# Exercise details:
Every line below that carries the word "moment" needs to be copied.

[Stored data]
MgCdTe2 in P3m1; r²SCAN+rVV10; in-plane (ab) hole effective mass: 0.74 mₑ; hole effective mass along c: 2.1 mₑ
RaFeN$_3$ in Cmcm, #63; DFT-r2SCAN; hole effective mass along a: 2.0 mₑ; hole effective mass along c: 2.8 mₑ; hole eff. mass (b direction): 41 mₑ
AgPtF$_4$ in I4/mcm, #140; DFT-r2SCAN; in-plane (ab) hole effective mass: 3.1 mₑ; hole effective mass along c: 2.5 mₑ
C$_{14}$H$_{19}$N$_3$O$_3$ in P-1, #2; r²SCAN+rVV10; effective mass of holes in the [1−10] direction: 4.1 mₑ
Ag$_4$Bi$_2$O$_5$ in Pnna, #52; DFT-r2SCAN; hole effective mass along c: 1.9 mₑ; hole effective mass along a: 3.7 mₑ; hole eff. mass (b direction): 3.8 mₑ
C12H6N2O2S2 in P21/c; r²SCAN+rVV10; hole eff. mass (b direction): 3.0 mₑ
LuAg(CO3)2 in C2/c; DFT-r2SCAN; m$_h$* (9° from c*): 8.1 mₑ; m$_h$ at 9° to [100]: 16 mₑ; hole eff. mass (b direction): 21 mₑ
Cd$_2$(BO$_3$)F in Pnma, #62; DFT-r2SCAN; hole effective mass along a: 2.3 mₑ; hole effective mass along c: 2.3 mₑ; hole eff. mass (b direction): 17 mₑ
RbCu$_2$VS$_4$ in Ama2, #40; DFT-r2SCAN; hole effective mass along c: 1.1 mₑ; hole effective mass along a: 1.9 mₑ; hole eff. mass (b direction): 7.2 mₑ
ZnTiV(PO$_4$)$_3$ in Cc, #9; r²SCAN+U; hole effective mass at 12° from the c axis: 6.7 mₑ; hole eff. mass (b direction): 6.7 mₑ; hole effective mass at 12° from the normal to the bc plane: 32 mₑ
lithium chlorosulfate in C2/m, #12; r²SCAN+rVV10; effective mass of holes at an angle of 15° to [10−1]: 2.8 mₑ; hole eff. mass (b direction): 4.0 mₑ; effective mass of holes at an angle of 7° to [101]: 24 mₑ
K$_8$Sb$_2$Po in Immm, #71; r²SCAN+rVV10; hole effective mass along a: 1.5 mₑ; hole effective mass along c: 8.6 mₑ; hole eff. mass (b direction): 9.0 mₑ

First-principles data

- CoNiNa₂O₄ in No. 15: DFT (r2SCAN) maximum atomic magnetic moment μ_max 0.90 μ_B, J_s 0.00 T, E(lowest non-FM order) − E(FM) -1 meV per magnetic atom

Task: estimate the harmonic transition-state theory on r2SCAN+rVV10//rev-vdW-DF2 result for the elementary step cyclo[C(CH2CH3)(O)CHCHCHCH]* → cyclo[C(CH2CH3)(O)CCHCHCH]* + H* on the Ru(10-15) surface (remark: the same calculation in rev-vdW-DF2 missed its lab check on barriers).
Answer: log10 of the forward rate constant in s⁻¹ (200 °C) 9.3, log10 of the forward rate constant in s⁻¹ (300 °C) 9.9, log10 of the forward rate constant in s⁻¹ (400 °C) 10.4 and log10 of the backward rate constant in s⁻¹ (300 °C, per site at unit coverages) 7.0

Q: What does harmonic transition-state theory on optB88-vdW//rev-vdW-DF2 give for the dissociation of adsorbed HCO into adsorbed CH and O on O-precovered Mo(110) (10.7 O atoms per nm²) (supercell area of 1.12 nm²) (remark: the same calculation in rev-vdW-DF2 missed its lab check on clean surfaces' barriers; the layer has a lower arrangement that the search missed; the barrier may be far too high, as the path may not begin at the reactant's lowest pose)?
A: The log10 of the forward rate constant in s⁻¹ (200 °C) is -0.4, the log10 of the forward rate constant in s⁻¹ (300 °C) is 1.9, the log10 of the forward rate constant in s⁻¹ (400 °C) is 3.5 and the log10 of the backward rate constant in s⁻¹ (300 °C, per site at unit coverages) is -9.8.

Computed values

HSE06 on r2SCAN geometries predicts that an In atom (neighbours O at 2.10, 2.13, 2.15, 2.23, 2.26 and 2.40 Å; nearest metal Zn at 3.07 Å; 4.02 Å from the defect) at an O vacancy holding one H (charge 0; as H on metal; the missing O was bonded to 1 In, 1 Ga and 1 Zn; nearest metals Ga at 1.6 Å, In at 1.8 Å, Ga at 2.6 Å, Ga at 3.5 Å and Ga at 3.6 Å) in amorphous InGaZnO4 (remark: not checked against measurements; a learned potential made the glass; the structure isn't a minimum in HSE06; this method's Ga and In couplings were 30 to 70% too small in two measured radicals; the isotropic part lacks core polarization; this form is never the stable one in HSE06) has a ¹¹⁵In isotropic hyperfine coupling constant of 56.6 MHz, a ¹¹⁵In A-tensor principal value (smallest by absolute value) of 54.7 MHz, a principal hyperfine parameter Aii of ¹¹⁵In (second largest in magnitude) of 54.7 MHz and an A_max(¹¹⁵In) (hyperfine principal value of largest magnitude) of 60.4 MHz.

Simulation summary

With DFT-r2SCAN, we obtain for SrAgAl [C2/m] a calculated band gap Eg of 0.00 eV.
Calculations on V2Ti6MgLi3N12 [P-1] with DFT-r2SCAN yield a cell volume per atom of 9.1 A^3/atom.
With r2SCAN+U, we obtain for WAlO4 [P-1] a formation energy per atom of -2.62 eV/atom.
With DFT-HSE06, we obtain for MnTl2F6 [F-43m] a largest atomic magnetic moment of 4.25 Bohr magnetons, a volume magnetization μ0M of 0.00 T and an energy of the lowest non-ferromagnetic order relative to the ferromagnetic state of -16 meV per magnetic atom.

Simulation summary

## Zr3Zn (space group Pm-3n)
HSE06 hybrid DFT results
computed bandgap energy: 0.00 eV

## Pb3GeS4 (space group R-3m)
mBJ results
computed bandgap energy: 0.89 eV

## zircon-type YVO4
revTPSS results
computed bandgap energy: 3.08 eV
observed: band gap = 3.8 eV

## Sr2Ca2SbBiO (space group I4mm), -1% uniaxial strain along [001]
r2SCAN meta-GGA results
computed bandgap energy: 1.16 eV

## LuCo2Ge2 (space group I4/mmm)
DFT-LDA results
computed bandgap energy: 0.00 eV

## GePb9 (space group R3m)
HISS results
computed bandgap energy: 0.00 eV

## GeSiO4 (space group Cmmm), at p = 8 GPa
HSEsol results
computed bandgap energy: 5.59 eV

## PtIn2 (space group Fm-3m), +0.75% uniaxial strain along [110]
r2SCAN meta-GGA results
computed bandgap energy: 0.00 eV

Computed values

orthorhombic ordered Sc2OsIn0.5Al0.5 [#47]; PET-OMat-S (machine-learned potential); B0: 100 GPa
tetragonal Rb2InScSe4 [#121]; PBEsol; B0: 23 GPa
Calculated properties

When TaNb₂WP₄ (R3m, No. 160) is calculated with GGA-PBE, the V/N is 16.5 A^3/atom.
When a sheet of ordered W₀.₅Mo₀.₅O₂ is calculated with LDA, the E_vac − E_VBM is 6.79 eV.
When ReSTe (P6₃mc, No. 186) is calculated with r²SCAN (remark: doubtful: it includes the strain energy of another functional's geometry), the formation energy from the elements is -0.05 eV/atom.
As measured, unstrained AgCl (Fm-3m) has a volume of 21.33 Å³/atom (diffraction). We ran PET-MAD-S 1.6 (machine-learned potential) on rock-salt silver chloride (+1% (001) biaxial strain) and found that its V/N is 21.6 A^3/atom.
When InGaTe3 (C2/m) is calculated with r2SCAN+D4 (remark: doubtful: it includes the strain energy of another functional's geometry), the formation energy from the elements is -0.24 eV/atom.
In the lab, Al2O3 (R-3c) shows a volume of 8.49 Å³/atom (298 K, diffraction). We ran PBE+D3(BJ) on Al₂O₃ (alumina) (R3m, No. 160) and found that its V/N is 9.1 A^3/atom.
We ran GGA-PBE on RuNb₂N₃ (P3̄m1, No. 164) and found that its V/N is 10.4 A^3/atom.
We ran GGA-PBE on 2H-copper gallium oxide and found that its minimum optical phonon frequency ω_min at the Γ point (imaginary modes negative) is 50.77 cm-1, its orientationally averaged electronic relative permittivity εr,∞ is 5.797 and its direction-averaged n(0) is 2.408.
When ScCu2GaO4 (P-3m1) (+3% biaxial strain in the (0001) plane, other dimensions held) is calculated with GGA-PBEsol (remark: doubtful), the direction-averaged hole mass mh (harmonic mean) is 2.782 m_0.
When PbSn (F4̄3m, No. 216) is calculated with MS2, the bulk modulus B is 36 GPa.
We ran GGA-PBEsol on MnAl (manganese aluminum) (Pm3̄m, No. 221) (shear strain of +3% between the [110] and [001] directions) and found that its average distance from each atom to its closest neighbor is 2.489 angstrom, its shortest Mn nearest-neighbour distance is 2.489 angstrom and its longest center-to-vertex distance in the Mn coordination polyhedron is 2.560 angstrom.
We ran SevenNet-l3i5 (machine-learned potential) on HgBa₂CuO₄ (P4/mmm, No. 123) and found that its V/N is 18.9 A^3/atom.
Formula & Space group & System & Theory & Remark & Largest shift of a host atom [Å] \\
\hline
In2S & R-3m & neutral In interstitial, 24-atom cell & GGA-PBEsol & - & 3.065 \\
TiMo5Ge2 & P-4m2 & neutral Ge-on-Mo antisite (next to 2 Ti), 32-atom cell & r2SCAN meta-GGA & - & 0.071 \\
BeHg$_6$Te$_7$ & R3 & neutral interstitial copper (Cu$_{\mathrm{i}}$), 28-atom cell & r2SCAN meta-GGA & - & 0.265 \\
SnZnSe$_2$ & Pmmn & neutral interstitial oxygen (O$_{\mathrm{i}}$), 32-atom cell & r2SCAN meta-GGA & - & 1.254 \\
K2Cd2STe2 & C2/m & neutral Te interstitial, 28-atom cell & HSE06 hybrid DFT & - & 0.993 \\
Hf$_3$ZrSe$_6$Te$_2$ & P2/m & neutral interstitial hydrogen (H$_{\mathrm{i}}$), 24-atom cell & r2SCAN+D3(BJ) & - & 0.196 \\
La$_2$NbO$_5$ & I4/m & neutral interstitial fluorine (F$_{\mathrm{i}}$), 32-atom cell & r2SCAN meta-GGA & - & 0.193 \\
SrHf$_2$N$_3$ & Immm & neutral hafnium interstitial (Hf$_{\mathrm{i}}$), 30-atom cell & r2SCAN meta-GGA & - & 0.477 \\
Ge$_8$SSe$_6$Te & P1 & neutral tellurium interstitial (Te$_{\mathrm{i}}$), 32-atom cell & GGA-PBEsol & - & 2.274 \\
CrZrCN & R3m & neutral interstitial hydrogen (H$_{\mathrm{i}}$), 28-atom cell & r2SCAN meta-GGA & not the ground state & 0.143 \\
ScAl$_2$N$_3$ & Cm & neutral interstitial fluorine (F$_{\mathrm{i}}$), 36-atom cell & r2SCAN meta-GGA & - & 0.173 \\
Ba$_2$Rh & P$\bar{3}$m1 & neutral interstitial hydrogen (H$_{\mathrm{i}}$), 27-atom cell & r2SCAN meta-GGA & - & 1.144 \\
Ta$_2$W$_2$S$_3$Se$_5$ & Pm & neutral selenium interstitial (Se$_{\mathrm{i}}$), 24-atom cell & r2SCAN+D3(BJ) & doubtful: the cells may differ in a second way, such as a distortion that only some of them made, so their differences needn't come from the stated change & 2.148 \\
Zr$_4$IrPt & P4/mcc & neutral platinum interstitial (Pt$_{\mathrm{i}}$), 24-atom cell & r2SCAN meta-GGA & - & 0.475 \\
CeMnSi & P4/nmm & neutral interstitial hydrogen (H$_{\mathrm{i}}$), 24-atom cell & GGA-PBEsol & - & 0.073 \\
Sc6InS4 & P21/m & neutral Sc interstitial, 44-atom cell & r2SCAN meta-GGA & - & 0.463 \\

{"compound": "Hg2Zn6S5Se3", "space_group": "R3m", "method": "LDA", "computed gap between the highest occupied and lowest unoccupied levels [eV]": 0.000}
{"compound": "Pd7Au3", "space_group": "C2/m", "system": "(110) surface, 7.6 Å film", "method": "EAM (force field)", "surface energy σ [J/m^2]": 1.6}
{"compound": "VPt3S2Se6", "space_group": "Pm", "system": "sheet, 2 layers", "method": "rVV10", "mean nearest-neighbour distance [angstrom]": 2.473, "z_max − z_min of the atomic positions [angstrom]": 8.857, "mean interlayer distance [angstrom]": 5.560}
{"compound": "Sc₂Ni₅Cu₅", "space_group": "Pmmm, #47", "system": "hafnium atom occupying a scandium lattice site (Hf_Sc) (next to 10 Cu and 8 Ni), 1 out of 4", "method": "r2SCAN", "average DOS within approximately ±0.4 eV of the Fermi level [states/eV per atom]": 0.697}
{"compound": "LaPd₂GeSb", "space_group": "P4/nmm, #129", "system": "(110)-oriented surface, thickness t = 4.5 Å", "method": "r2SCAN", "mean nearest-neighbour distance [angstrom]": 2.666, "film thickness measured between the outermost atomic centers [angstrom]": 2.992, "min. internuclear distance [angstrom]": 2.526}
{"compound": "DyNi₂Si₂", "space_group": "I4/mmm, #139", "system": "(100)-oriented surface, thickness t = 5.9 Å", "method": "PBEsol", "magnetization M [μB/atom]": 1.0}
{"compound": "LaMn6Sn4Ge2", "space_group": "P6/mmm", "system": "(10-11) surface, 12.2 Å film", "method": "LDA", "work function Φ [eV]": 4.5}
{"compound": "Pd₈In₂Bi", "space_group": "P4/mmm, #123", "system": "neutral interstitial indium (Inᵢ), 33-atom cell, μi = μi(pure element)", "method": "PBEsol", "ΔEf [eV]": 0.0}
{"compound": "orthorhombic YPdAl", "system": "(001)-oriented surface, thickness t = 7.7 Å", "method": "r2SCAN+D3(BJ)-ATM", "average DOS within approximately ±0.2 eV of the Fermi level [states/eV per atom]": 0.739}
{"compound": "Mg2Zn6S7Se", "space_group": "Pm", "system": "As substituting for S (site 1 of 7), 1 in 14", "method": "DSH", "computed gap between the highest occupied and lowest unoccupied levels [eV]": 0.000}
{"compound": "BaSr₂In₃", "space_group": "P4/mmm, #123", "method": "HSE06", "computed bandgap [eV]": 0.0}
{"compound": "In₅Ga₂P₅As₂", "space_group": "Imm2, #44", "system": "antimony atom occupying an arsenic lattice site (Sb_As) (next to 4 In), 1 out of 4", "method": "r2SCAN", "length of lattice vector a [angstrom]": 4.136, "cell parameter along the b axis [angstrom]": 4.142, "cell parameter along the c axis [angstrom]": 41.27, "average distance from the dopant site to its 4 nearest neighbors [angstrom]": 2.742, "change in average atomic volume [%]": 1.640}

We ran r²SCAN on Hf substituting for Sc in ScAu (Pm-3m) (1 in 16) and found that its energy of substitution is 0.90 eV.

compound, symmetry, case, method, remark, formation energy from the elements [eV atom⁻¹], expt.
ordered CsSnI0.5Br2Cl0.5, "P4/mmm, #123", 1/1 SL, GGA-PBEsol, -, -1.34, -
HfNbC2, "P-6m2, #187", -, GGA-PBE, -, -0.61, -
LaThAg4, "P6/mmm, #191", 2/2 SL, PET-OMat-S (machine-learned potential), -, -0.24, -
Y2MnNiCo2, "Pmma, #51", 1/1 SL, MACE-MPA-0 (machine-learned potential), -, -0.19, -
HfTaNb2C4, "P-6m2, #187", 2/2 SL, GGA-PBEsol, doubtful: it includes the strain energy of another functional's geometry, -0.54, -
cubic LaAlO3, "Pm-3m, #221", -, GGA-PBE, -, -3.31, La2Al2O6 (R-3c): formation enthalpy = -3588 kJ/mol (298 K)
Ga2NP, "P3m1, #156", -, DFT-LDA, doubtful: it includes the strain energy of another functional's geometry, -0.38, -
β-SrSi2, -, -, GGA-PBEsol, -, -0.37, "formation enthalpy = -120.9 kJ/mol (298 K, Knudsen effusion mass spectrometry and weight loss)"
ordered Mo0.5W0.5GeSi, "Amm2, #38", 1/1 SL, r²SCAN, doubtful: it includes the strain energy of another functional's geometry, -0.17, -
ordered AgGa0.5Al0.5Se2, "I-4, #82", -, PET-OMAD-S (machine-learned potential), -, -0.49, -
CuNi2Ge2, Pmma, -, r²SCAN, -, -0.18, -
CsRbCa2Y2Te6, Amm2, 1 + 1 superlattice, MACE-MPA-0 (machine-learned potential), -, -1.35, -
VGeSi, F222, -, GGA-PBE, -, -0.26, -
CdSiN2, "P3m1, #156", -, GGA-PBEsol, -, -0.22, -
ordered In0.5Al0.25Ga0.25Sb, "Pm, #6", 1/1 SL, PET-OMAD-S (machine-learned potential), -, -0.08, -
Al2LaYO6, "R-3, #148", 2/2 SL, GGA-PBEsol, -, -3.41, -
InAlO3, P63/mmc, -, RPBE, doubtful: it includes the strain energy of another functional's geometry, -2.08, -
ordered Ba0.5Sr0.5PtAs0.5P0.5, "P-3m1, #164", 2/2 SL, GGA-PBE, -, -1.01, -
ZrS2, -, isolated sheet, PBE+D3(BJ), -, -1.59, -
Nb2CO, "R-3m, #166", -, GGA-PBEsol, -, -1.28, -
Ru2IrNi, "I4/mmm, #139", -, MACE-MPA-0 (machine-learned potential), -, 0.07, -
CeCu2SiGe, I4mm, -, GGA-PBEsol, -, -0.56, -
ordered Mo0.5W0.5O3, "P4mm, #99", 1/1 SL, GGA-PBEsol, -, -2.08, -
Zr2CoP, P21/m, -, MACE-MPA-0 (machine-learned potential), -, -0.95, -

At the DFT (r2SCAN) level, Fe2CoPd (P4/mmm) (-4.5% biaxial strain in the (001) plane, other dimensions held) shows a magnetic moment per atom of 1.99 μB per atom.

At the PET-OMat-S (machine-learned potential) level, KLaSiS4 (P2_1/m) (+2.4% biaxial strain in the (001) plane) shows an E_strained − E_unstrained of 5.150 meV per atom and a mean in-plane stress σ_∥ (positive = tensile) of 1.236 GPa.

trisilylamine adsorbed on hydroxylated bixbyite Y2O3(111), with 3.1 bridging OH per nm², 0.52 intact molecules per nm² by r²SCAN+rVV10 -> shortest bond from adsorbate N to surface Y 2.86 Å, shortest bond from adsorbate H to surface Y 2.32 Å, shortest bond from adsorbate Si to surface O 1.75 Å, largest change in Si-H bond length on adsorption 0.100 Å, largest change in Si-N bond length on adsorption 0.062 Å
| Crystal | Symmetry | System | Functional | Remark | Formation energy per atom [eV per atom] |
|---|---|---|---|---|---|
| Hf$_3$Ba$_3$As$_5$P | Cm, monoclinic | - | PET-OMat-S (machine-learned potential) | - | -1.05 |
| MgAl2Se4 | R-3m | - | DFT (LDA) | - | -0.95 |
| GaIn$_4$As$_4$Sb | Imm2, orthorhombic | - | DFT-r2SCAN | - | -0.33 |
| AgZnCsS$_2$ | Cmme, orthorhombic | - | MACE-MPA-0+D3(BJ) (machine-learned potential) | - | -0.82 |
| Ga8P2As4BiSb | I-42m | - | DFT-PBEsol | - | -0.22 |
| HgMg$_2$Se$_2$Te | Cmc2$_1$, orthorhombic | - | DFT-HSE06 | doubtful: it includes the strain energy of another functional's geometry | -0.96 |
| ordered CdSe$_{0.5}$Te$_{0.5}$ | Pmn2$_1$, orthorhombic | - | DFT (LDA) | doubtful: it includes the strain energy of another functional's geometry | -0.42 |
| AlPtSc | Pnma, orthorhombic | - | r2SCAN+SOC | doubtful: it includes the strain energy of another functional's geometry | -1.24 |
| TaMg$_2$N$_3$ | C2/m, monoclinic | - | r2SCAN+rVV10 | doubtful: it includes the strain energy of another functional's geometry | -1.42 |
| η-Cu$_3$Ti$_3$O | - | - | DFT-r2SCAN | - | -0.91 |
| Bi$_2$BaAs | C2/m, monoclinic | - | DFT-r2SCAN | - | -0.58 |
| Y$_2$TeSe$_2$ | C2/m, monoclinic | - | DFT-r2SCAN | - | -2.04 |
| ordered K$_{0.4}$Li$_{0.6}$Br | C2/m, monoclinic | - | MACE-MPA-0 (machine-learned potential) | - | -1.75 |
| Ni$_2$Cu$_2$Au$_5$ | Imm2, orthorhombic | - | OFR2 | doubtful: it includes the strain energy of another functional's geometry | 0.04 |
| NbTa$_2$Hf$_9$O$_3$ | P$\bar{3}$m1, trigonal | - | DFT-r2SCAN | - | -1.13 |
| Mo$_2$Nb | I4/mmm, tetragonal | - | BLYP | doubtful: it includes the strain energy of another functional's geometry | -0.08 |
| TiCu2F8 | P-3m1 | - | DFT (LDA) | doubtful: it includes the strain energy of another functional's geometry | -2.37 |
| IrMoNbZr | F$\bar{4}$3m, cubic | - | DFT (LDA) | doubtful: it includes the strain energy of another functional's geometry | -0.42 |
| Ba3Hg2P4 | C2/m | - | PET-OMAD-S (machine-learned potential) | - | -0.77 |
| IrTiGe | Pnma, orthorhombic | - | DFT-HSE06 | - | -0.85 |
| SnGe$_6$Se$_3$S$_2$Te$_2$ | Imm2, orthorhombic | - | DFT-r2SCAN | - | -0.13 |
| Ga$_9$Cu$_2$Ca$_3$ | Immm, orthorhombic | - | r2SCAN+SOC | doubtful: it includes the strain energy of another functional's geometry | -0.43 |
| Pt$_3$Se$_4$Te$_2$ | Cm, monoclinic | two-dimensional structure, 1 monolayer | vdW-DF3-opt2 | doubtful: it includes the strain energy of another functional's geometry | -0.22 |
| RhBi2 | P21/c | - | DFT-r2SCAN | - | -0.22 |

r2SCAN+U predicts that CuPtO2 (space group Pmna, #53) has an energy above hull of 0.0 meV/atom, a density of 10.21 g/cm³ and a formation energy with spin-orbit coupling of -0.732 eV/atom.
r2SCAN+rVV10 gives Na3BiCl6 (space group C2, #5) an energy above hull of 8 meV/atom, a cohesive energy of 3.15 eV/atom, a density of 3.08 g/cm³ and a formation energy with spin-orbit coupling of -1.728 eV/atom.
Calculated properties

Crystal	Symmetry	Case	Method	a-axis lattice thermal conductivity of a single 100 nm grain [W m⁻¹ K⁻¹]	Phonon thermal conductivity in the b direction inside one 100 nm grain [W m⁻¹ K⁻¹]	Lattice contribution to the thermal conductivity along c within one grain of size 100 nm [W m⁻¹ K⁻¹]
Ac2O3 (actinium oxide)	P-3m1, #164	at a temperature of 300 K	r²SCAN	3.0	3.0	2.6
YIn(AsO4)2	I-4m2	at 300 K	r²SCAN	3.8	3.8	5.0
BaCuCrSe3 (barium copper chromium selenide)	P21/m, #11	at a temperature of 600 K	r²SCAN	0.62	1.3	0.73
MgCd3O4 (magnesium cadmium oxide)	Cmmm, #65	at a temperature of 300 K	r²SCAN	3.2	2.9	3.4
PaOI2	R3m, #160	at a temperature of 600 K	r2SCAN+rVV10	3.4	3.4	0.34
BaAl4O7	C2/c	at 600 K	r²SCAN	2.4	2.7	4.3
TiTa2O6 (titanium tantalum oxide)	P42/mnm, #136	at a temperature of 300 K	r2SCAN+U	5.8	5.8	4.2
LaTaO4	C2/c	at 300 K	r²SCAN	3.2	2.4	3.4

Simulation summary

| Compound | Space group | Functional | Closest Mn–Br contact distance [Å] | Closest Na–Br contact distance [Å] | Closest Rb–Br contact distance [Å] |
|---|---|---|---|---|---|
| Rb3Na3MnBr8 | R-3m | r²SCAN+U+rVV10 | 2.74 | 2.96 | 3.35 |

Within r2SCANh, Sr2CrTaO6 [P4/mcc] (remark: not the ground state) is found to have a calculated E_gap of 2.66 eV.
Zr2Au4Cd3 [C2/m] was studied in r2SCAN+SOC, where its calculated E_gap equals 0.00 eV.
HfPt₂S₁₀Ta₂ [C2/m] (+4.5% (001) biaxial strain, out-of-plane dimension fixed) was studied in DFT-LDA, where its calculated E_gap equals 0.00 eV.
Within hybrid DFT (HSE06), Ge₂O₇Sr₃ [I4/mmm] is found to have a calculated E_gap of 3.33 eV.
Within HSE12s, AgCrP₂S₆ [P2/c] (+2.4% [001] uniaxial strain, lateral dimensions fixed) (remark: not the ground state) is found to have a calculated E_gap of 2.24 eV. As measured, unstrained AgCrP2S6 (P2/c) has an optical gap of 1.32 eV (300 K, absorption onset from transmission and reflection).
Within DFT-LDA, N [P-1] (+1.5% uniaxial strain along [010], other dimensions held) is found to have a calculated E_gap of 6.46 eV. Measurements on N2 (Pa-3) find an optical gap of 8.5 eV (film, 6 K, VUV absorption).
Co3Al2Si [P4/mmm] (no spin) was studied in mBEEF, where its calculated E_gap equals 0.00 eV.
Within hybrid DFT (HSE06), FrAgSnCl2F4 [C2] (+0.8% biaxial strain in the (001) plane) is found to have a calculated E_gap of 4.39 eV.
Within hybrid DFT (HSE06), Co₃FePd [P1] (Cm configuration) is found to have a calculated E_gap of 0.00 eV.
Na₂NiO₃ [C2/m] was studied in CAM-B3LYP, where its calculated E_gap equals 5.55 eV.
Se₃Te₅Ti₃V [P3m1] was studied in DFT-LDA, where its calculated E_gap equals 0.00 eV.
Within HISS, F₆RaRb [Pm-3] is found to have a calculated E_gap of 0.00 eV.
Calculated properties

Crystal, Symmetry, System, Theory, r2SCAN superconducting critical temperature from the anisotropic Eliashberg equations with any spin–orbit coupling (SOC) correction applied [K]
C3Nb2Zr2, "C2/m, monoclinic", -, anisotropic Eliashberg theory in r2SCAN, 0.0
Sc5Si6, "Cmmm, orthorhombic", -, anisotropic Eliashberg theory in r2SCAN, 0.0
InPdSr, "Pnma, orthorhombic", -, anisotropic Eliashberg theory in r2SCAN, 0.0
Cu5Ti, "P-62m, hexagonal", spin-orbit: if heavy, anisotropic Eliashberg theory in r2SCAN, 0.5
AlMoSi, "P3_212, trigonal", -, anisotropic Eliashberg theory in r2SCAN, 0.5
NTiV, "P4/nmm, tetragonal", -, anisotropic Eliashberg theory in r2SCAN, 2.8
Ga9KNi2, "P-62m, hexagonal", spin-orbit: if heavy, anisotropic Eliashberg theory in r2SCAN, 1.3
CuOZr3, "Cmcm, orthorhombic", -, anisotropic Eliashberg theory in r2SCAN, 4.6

# Answer for the task:
- CoNiNa₂O₄ in No. 15: DFT (r2SCAN) maximum atomic magnetic moment μ_max 0.90 μ_B, J_s 0.00 T, E(lowest non-FM order) − E(FM) -1 meV per magnetic atom
With DFT-HSE06, we obtain for MnTl2F6 [F-43m] a largest atomic magnetic moment of 4.25 Bohr magnetons, a volume magnetization μ0M of 0.00 T and an energy of the lowest non-ferromagnetic order relative to the ferromagnetic state of -16 meV per magnetic atom.
At the DFT (r2SCAN) level, Fe2CoPd (P4/mmm) (-4.5% biaxial strain in the (001) plane, other dimensions held) shows a magnetic moment per atom of 1.99 μB per atom.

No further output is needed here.